◆ **PROBLEM DESCRIPTION**
Which of the lines below contain the string "Pnma"? Pull each one out of the data.

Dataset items
When a freestanding (011)-oriented HfO2 thin film 4 cation layers thick, cut from the ferroelectric orthorhombic Pca2_1 phase (polar axis: c, adsorbates: none) is calculated with one-shot HSE06 on r²SCAN+rVV10 orbitals and geometries (remark: not checked against measurements; includes the effect of the field from its faces' net charge; it may have no barrier to the lower form; only metastable), the surface excess energy per unit area relative to the parent crystal, averaged over both sides is 1.718 J m⁻² and the E − E(bulk monoclinic P21/c) is 1067.7 meV per cation. We ran r²SCAN on r²SCAN+rVV10 geometries on a free-standing (110) film of 6 cation layers cut from tetragonal (P42/nmc) Hf0.5Zr0.5O2 (indexed on a 3.6 × 3.6 × 5.2 Å cell, Hf and Zr in alternate planes, with 1 × (3 O replaced by 2 N) on each face per 26 Å² cell) (remark: not checked against measurements; the film left that phase as it relaxed, and what it became depends on the search) and found that its excess energy normalised to surface area, averaged over both sides, taking the crystal and free NH3 and H2O at 0 K as zero is 4.560 J m⁻², its formation energy relative to bulk monoclinic P21/c and gas-phase NH3 and H2O at 0 K is 1358.1 meV per cation, its ΔE_rxn for the bare film reacting with NH3 to release H2O, per 3 O exchanged for 2 N (negative = exothermic) is 4.321 eV and its absolute vacuum-level difference between the two surfaces is 0.04 eV.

{"compound": "Mo((CH3)3CN)2(N(CH3)2) adsorbed on Mo/N-terminated β-Mo2N(001)", "method": "rev-vdW-DF2", "remark": "the program warned about an electronic state", "shortest Mo(adsorbate)–Mo(surface) bond length [Å]": 2.68, "minimum bond length from adsorbed-species nitrogen to surface molybdenum [Å]": 2.04, "longest intra-adsorbate C-C bond length [Å]": 1.54, "maximum Mo-N bond length within the adsorbate [Å]": 2.15, "maximum C-N bond length within the adsorbate [Å]": 1.47}
{"compound": "Mo(cyclo[C(CHCH3)CHCHCHCHCH])(PhEt) adsorbed on Mo(110) precovered with 4.6 CN per nm²", "system": "1.75 nm² cell, PhEt: ethylbenzene", "method": "rev-vdW-DF2", "shortest Mo(adsorbate)–Mo(surface) bond length [Å]": 2.61, "minimum bond length from adsorbed-species carbon to surface molybdenum [Å]": 2.25, "minimum bond length from adsorbed-species hydrogen to surface molybdenum [Å]": 2.07, "longest intra-adsorbate C-C bond length [Å]": 1.54, "maximum Mo-C bond length within the adsorbate [Å]": 2.48}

{"formula": "NbNiAs₂ (niobium nickel arsenide)", "sg": "Pnma", "xc": "r2SCAN", "density of states at the Fermi level [per eV per atom]": 0.38}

At the r2SCAN+rVV10 level, NiTiTe4 in P2/c shows a cell volume per atom of 26 Å^3/atom.
According to r2SCAN meta-GGA, ReMn3Al2Ge2 in P-4m2 has a cell volume per atom of 14 Å^3/atom.
According to r2SCAN meta-GGA, Hf2VAu in P4/nmm has a cell volume per atom of 19 Å^3/atom.
According to r2SCAN meta-GGA, Zr2CrAg in P4/nmm has a cell volume per atom of 19 Å^3/atom.
At the HSE06 hybrid DFT level, MgCd2ZnSi4As8 in P-4 shows a cell volume per atom of 23 Å^3/atom.
According to r2SCAN+rVV10, ZrAu2AsP in Pmmn has a cell volume per atom of 18 Å^3/atom.
At the r2SCAN+rVV10 level, GaSn4Sb in P63mc shows a cell volume per atom of 33 Å^3/atom.
According to r2SCAN meta-GGA, SnGe5Si in P-1 has a cell volume per atom of 24 Å^3/atom.
According to r2SCAN meta-GGA, Li3Te2 in C2 has a cell volume per atom of 24 Å^3/atom.
At the r2SCAN meta-GGA level, shandite Ni3Pb2S2 shows a cell volume per atom of 18 Å^3/atom. In experiments on it, the volume is 17.51 Å³/atom (diffraction).
According to r2SCAN meta-GGA, Au2Ga2SiO4 in R-3 has a cell volume per atom of 17 Å^3/atom.
According to r2SCAN meta-GGA, Mn2Co3 in R-3m has a cell volume per atom of 12 Å^3/atom.
At the r2SCAN meta-GGA level, KBe4P3 in P4/mmm shows a cell volume per atom of 16 Å^3/atom.
At the r2SCAN meta-GGA level, Ag2TaSbO6 in Imma shows a cell volume per atom of 14 Å^3/atom.
According to r2SCAN+rVV10, ZnGaPO in P21 has a cell volume per atom of 16 Å^3/atom.
At the DFT (PBEsol) level, W19MoSi4 in P4/mmm shows a cell volume per atom of 15 Å^3/atom.
According to HSE06 hybrid DFT, Lu2Sc6AlN9 in R-3 has a cell volume per atom of 12 Å^3/atom.
According to r2SCAN+rVV10, LiScCrAs2 in Pnma has a cell volume per atom of 18 Å^3/atom.
At the r2SCAN meta-GGA level, CsKSe in Pnma shows a cell volume per atom of 39 Å^3/atom.
According to r2SCAN meta-GGA, FeRuO4 in P21/c has a cell volume per atom of 10 Å^3/atom.
According to DFT (PBEsol), MgV2B6 in P63/mmc has a cell volume per atom of 8 Å^3/atom.
According to r2SCAN+U, Na11Cu7O12 in Cm has a cell volume per atom of 12 Å^3/atom.
At the r2SCAN+rVV10 level, AgSn2Bi3 in P-3m1 shows a cell volume per atom of 29 Å^3/atom.
At the r2SCAN meta-GGA level, MgTi3O6 in R3 shows a cell volume per atom of 10 Å^3/atom.
At the r2SCAN+U level, Cu4VO4 in P21/m shows a cell volume per atom of 11 Å^3/atom.
At the r2SCAN+rVV10 level, Bi2CoTe5 in P-3m1 shows a cell volume per atom of 30 Å^3/atom.
According to r2SCAN meta-GGA, PdZnP2 in Pca21 has a cell volume per atom of 16 Å^3/atom.
According to r2SCAN meta-GGA, Y2Ti2O7 in P21 has a cell volume per atom of 12 Å^3/atom. Experimentally, Y2Ti2O7 (Fd-3m) has a volume of 11.70 Å³/atom (293 K, diffraction).
At the r2SCAN meta-GGA level, Ti5Si3C in P63/mcm shows a cell volume per atom of 14 Å^3/atom.
According to r2SCAN+rVV10, LaSc2NbS6 in R-3m has a cell volume per atom of 21 Å^3/atom.
At the r2SCAN+rVV10 level, BiMoSbSe5 in P1 shows a cell volume per atom of 27 Å^3/atom.
At the r2SCAN meta-GGA level, MnCo2Pt in Fm-3m shows a cell volume per atom of 13 Å^3/atom.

When the gas-phase reaction HiPr-amd → CH3CH(CH3)NC(CH3)NC(CH3)CH3 + H2 (HiPr-amd: N,N'-diisopropylacetamidine) is calculated with RPBE//PBE0-D3(BJ) (remark: not checked against measurements), the reaction enthalpy at 298 K is 72.1 kJ mol⁻¹.

We ran ωB97M(2)//PBE0-D3(BJ) on the gas-phase reaction AlH2Cl → AlCl + H2 (remark: not checked against measurements) and found that its reaction enthalpy at 298 K is 63.4 kJ mol⁻¹.

When the gas-phase reaction Al(C2H5)2(hfac) → Al(C2H5)(hfac) + C2H5 (hfac: hexafluoroacetylacetonate) is calculated with ωB97M(2)//PBE0-D3(BJ) (remark: not checked against measurements), the reaction enthalpy at 298 K is 243.5 kJ mol⁻¹.

We ran PBE0-D3(BJ) on the gas-phase reaction Ta(OtBu)5 + NH3 → Ta(NH2)(OtBu)4 + tBuOH (remark: not checked against measurements) and found that its reaction enthalpy at 298 K is 40.2 kJ mol⁻¹ and its ΔS<sub>rxn</sub> at 298 K and 1 bar is 39 J/(mol K).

◆ **ANSWER**
{"formula": "NbNiAs₂ (niobium nickel arsenide)", "sg": "Pnma", "xc": "r2SCAN", "density of states at the Fermi level [per eV per atom]": 0.38}
According to r2SCAN+rVV10, LiScCrAs2 in Pnma has a cell volume per atom of 18 Å^3/atom.
At the r2SCAN meta-GGA level, CsKSe in Pnma shows a cell volume per atom of 39 Å^3/atom.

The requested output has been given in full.